Saturday, February 09, 2008

Holidays and Lies

Holiday time is the time for lies. Everyone wishes each other lots of money in the new year (despite the fact that the average salary raise for Beijing’s IT industry is only 10% and that is to accommodate the recent high inflation) and every dream coming true (when do they ever?). Since the zodiac sign for 2008 is rat, a synonym of the verb “count” in Chinese, half of the group-sent sms greeting messages that I’ve received include the phrase “count (rat) your money until your hands grew weak in the new year!”

Yeah right!

For me, on top of all that, I had to make up a story to innocent friends and relatives that I could not join my family in Hong Kong this time because I could not get my paperwork in place (how could I, a well-organized operations person, have missed his paperwork!). My grandpa yelled over the phone: “What do you mean you are not in Hong Kong? Why don’t you come back to Chengdu then? Next time you have to bring your girlfriend back. No, I don’t want a girlfriend anymore. I want your spouse. Yes, spouse. Girlfriends can disappear the next day, but a spouse will keep you company for a long time. Yes, you have to bring a spouse back next time, before I go visit Buddha.”

Ok ok grandpa, a spouse from me to you next time.

Still, when the fireworks lit up in the sky, all I saw was this beautiful crassness of tradition—a showoff to see which family’s firework shoots up the highest and the noisiest, a trigger of children’s shrill laughter, and the picture frame to preserve many fond memories.

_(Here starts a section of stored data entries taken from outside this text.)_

* ZnNi$_{6}$Ta (#187): HSE06 average DOS within approximately ±0.4 eV of the Fermi level 0.343 states/eV per atom
* Ag$_{3}$SiTe$_{4}$ (#121), Br replacing Te, 1-in-16 replacement: r²SCAN cell parameter a 6.287 angstrom, c 12.52 angstrom, average distance from the dopant site to its 4 nearest neighbors 3.110 angstrom, relative change in mean atomic volume 1.264 %
* In$_{2}$Sc$_{3}$Mg (#123), (110)-oriented surface, t$_{film}$ = 10.0 Å: HSE06 (remark: doubtful: it includes the strain energy of another functional's geometry) surface energy σ 1.11 J/m2
* PtTi$_{10}$Sb$_{5}$ (#97), neutral Ti vacancy (15-fold site), 32-site supercell, all Δμ = 0 relative to the elemental phases: PBEsol E$_{f}$ 1.97 eV
* InCaBr$_{3}$, slab model of the (010) surface, thickness: approx. 14 Å: HISS+SOC computed direct band gap 3.922 eV
* Sn$_{6}$AgAu$_{2}$Pd$_{3}$ (#12), (100)-oriented surface, t$_{film}$ = 19.8 Å: HISS average DOS within approximately ±0.2 eV of the Fermi level 0.295 states/eV per atom
* wolframite-type nickel molybdate, Bi replacing Mo, 1-in-8 replacement: r2SCAN+rVV10 (remark: not the ground state) ΔE$_{sub}$ 6.12 eV
* MnLa$_{4}$OS$_{6}$ (#186), N replacing O, 1-in-4 replacement: HSE06 (remark: not the ground state) computed largest energy gap near the Fermi level 2.859 eV, computed energy separation between the highest filled and lowest empty states 0.000 eV, cell spin magnetic moment 19 μB, maximum site-projected spin moment 4.435 μB
* TaTiMg (#129), (110)-oriented surface, t$_{film}$ = 4.6 Å: r2SCAN+SOC (remark: doubtful: it includes the strain energy of another functional's geometry) surface energy σ 1.77 J/m2
* LaRu2B2, (010) film, about 9 Å thick: PBEsol computed band gap E$_{g}$ 0.00 eV
* Al3Ga5P4As4 (P-1): HSE06 (remark: doubtful: this method may have relaxed the cell to another structure than the given one) E$_{form}$ -0.14 eV/atom
* Ta2NbRu2Cu (P4mm), (110) surface, 6.4 Å film: HSE06 electron work function 4.44 eV
* Co$_{2}$LaB$_{2}$ (#139), (100)-oriented surface, t$_{film}$ = 7.1 Å: PBEsol average DOS within approximately ±0.2 eV of the Fermi level 0.747 states/eV per atom
* TaNbCo2 (P21/m), (010) surface, 5.9 Å film: OFR2 electron work function 4.37 eV
* Sc4RhNi2 (R-3m), (0001) surface, 7.2 Å film: LDA average DOS within approximately ±0.2 eV of the Fermi level 0.703 states/eV per atom
* Pt$_{2}$CoZr, slab model of the (100) surface, t$_{film}$ ≈ 8 Å, surface ∥ parent {110}_tet, Fe replacing the outermost Co: HSE06 electron work function 4.32 eV
* Cs$_{2}$P$_{2}$MnSe$_{6}$ (#14), As replacing Se (site 2 of 3), 8.33% As substitution: r2SCAN+rVV10 cell spin magnetic moment 9 μB, maximum site-projected spin moment 4.552 μB
* VPd6Cu5 (C2/m), Ag substituting for Cu (site 3 of 3), 1 in 15: HSE06 (remark: doubtful: it relaxed to a cell whose proportions differ from the given one's by over 8%) average DOS within approximately ±0.4 eV of the Fermi level 0.372 states/eV per atom
* AuKRbBr$_{4}$ (#47): rSCAN computed band gap E$_{g}$ 0.00 eV
* MoSc$_{2}$CaO$_{6}$ (#146), H replacing O (4-fold site), 1-in-24 replacement: PBEsol (remark: doubtful: two programs disagree under PBEsol) maximum site-projected spin moment 1.353 μB
* HfZrTaSe6 (R3), sheet, 1 layer: HSE06+D3(BJ) (remark: doubtful) electron work function 4.98 eV
* B20 NiSi (P213): SCAN+rVV10 average DOS within approximately ±0.4 eV of the Fermi level 0.337 states/eV per atom
* Cu$_{4}$Ag$_{4}$PO$_{5}$ (#13), pair arrangement: intermediate: r2SCAN+D3(BJ)-ATM (remark: doubtful: the cells may be in different spin or electronic states, so their differences needn't come from the stated change) average DOS within approximately ±0.4 eV of the Fermi level 0.298 states/eV per atom, pair binding energy (negative = bound) -0.139 eV
* Cs2SrMnBr6 (P-3m1), (10-10) surface, 13.3 Å film: SOGGA magnetic moment per atom 0.50 μB per atom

DFT results

| compound | space group | case | functional | average displacement of first-nearest-neighbor atoms away from the defect site [Å] | largest displacement of a host atom [Å] |
|---|---|---|---|---|---|
| tetragonal Y3Pd12Ag | P4/mmm | neutral yttrium vacancy defect (site 2 of 2), 32 atoms per supercell | DFT (r2SCAN) | -0.085 | 0.169 |
| Hf2TiSiO8 | Cmm2 | neutral O vacancy (site 2 of 4), 24-atom cell | DFT (r2SCAN) | 0.035 | 0.255 |
| orthorhombic V5Au | Cmmm | neutral gold-on-vanadium antisite (site 2 of 3), 24 atoms per supercell | DFT (r2SCAN) | 0.040 | 0.121 |
| monoclinic aluminum oxide | Pm | neutral oxygen vacancy defect (site 3 of 9), 30 atoms per supercell | hybrid DFT (HSE06) | -0.090 | 0.423 |
| scheelite-type calcium selenate | - | neutral selenium vacancy defect, 24 atoms per supercell | DFT (r2SCAN) | -0.331 | 1.246 |
| trigonal HfPt4Se9Te | P3m1 | neutral platinum vacancy defect (site 4 of 4), 45 atoms per supercell | r²SCAN+D3(BJ) | 0.049 | 0.321 |
| CuGa5O8 | F-43m | neutral O vacancy (next to 1 Cu and 3 Ga), 28-atom cell | DFT (r2SCAN) | -0.268 | 0.738 |
| triclinic ordered In0.25Al0.75P0.5As0.5 | P1 | neutral aluminum vacancy defect (site 1 of 3), 32 atoms per supercell | DFT (PBEsol) | -0.570 | 2.153 |
| Cd3ZnSe2Te2 | Pmm2 | neutral Cd-on-Zn antisite, 32-atom cell | hybrid DFT (HSE06) | 0.140 | 0.157 |
| monoclinic Zn3Al2Zr3N8 | Cm | neutral zirconium vacancy defect (site 2 of 2), 32 atoms per supercell | DFT (r2SCAN) | 0.244 | 0.569 |
| tetragonal TiAuIn2 | P4/mmm | neutral titanium vacancy defect, 32 atoms per supercell | DFT (r2SCAN) | -0.036 | 0.117 |
| YSc3Al2N6 | C2/m | neutral N vacancy (next to 2 Al and 4 Sc), 36-atom cell | DFT (r2SCAN) | 0.095 | 0.177 |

Holidays, despite their wastefulness, are worth the lies.


Anonymous said...

It's funny, I look forward to holidays with a mixture of anticipation and dread. Anticipation to see my relatives and spend time with those I love and who are bound to each other. Dread because of the usual questions for which the truth is insufficient. So we lie and say what is expected, to keep the holidays pleasant and preserve memories of "good times." It's somewhat sad, but I always assumed that not everybody shares the dilemma, that they are honest with their families about who they are. Perhaps not. Does it help to know we all go through this? It at least provides some self-rationalization. So holidays at most, are bittersweet.

Albatross said...

I spent my whole holiday meeting and working -- didn't even have a decent drink.

Beijing Loafer said...

Yes, holidays are like everything else--never perfect, always leaving something to savor.